Fictions of science in Mary Shelley’s 'Frankenstein'
Authors
Markman Ellis
Abstract
In recent years, Mary Shelley’s Frankenstein has often been described as the first science fiction novel. Brian Aldiss, himself a writer of science fiction, amongst others identified Frankenstein as ‘the Origin of the Species’ of science fiction. Such a description of course can only be true for a generation of readers who are comfortable with the expectations of science fiction, and Mary Shelley can have had no such expectations. However, in its representation of the creature’s creation through the reanimation of disparate dead body parts, the novel is clearly about science. This essay, which focuses particularly on Shelley’s representation of Victor’s education as a man of science, and his subsequent experiment with the creature, demonstrates how the novel establishes distinct kinds of experimental investigation into the meaning of life, some associated with science, others with alchemy.

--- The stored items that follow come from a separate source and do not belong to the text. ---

Computed values

| compound | system | theory | strain energy per atom [meV atom⁻¹] | shear stress σs [GPa] |
|---|---|---|---|---|
| 4H-ZnS | +2.25% [1-100]/[11-20] shear strain | DFT (PBEsol) | 1.023 | 0.758 |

Computed values

According to r²SCAN+D3(BJ), TaPt₂SSe₅ [P3m1] (+0.8% biaxial strain in the (0001) plane) has a strain perpendicular to the (0001) plane of -1.128 %.
According to hybrid DFT (HSE06), KZn2BO3Cl2 [R32] (-0.75% biaxial strain in the (0001) plane) has a strain perpendicular to the (0001) plane of 0.940 %.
Calculated properties

Within PBEsol+SOC, YPdSn [P-62m, #189] is found to have a high-energy cut-off of the phonon spectrum of 25 meV.
Y4AsPSe2 [P2/m, #10] was studied in DFT-r2SCAN, where its high-energy cut-off of the phonon spectrum equals 38 meV.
DFT results

- low-density a-InGaZnO<sub>4</sub> (ρ = 4.75 g/cm³), O atom (bonded to 2 In and 1 Ga; 2.96 Å from the defect) at an O vacancy (charge +2; the missing O was bonded to 2 In and 1 Zn; nearest metals In at 2.5 Å, Zn at 2.6 Å, In at 2.7 Å, Ga at 3.3 Å and Ga at 3.6 Å): r2SCAN (remark: such values missed their lab check; a learned potential made the glass; the structure isn't a minimum in HSE06; includes a lasting rearrangement of the glass) ¹⁷O quadrupolar coupling constant C_Q 5.07 MHz, EFG tensor asymmetry 0.36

Calculated properties

- HCl-adsorbed Si(100) (θ = 0.8 HCl/nm², clean starting surface: p(2×2), buckled dimers), 1.18 nm² surface cell: r²SCAN+rVV10 (remark: from a provisional projection) arithmetic mean of the Cl-Si ICOHP over added Cl atoms bonded to 1 Si -6.95 eV, average covalent bond order ICOBI between Cl and Si for newly added Cl bonded to 1 Si 0.88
Calculated properties

Crystal & Space group & Functional & Remark & Formation energy referenced to the R-3m phases of Fr3K2AgSb2 and Fr3K2AgP2 [meV atom⁻¹] \\
\hline
Fr3K2AgSbP & No. 160 & HSE06 & doubtful: it includes the strain energy of another functional's geometry & 1.444 \\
r²SCAN predicts that As₂Nb₃P₂Ta [C2, No. 5] has a lattice constant a of 4.800 Å, a lattice constant b of 11.61 Å and a lattice constant c of 4.800 Å.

crystal, system, method, remark, result
a 5-layer stack of WSe2 in AbA CaC AbA BaB AcA stacking, "sites lettered from the bottom, anions in capitals", DFT (LDA), not checked against measurements, interlayer spacing between layers 1 and 2 from the bottom (nearest atomic planes) 3.082 Å; interlayer spacing between layers 2 and 3 from the bottom (nearest atomic planes) 3.090 Å; interlayer spacing between layers 3 and 4 from the bottom (nearest atomic planes) 3.071 Å; interlayer spacing between layers 4 and 5 from the bottom (nearest atomic planes) 3.082 Å
4L MoS2 (AbA/CaC/AbA/BaB), "site letters run upward through the stack, cations lowercase and anions uppercase", optB86b-vdW, not checked against measurements, interlayer spacing between layers 1 and 2 from the bottom (nearest atomic planes) 3.037 Å; interlayer spacing between layers 2 and 3 from the bottom (nearest atomic planes) 3.036 Å; interlayer spacing between layers 3 and 4 from the bottom (nearest atomic planes) 3.059 Å
8-layer stack of BN in Ab Bc Ca Ab Bc Ca Ab Bc stacking, "site letters run upward through the stack, cations lowercase and anions uppercase", DFT (LDA), not checked against measurements, interlayer spacing between layers 1 and 2 from the bottom (nearest atomic planes) 3.228 Å; interlayer spacing between layers 2 and 3 from the bottom (nearest atomic planes) 3.233 Å; interlayer spacing between layers 3 and 4 from the bottom (nearest atomic planes) 3.233 Å; interlayer spacing between layers 4 and 5 from the bottom (nearest atomic planes) 3.233 Å; interlayer spacing between layers 5 and 6 from the bottom (nearest atomic planes) 3.233 Å; interlayer spacing between layers 6 and 7 from the bottom (nearest atomic planes) 3.233 Å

We ran r2SCAN on hexagonal LiRuO3 (space group P6_322) and found that its max. atomic moment is 1.20 μB, its magnetization is 0.00 T, its magnitude of the spin polarization at the Fermi level is 0.0 % and its ferromagnetic stabilization energy relative to the lowest competing magnetic order is -181 meV per magnetic atom.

Calculated properties

Formula; Symmetry; Case; Theory; Result
SnSiGe2; P3m1; In_{Si} (site 3 of 3), 1-in-9 replacement; MACE-MPA-0 (machine-learned potential); energy of substitution 0.25 eV
NiPt; R-3m; (11-20) surface, 6.7 Å film; LDA; magnetic moment 0.46 μB per atom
[PET-OMAD-S (machine-learned potential)] CuAu-I ordered InGaAs2 (remark: without LO-TO splitting): highest-frequency Γ mode without LO–TO splitting = 236 cm-1
[AM05] LiPdGa2 in Fm-3m, +2.4% biaxial strain in the (001) plane, other dimensions held (remark: without LO-TO splitting): highest-frequency Γ mode without LO–TO splitting = 363 cm-1
[GFN1-xTB (tight binding)] GeSiC2 in P3m1, (11-20)-plane biaxial strain: +3.6%, cell clamped out of plane (remark: without LO-TO splitting): highest-frequency Γ mode without LO–TO splitting = 621 cm-1
[MACE-MPA-0 (machine-learned potential)] K2TaVO6 in P4/mmm, on the lattice of K2TaNbO6 (remark: without LO-TO splitting): highest-frequency Γ mode without LO–TO splitting = 627 cm-1
[PET-OMat-S (machine-learned potential)] EuNi2GaSi in I4mm (remark: without LO-TO splitting): highest-frequency Γ mode without LO–TO splitting = 350 cm-1
[DFT (LDA)] CuGaCd in Pmmm (remark: without LO-TO splitting): highest-frequency Γ mode without LO–TO splitting = 247 cm-1
[r2SCAN+D3(BJ)] zinc-blende GaSb in F-43m (remark: without LO-TO splitting): highest-frequency Γ mode without LO–TO splitting = 225 cm-1 [experiment: highest zone-centre phonon 226 cm⁻¹ (by Raman scattering, on a bulk sample)]
[EAM (force field)] NiCu in Pm-3m (remark: without LO-TO splitting): highest-frequency Γ mode without LO–TO splitting = 236 cm-1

Computed values

hexagonal La10Si8O3 [P6/mmm, No. 191]; r²SCAN; volume: 23 Å³/atom; vs experimental value: volume = 23.25 Å³/atom (298 K, diffraction)
cubic Li2PtAl [F-43m, No. 216]; r²SCAN; volume: 14 Å³/atom; vs experimental value: volume = 13.47 Å³/atom (diffraction)
Heusler ScAu2Al; r²SCAN; volume: 18 Å³/atom
Pt2Si [I4/mmm]; r²SCAN; volume: 15 Å³/atom; vs experimental value: volume = 15.49 Å³/atom (diffraction)
ReB2-type MnB2, spin polarisation off; r²SCAN; volume: 8 Å³/atom; vs experimental value: MnB2 (P6/mmm): volume = 7.93 Å³/atom (diffraction)
cubic perovskite BaTiO3; r²SCAN; volume: 13 Å³/atom; vs experimental value: volume = 12.86 Å³/atom (diffraction)
La8Ge5Te [I-4]; r²SCAN; volume: 30 Å³/atom
tetragonal V6Ga2N [I4/mmm, No. 139]; r²SCAN; volume: 13 Å³/atom
monoclinic ScSe2 [C2/m, No. 12]; r²SCAN; volume: 24 Å³/atom
rock-salt HfN; r²SCAN; volume: 12 Å³/atom; vs experimental value: volume = 11.53 Å³/atom (diffraction)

Such concerns reflect Shelley’s interest in the radical political culture of her time and the recent past. The novel negotiates the relations of dependence and disjunction between these concerns of science and politics in its language and plot. The form of the novel offers itself as a useful intellectual tool, allowing these disparate forms of thought to jostle up against each other, not in resolution but in colloquy. The novel form, and in particular the gothic mode adopted by Shelley, allows for the contradictions, confusions and errors of the science to be overlooked and underplayed, incorporated into the creative act of reading.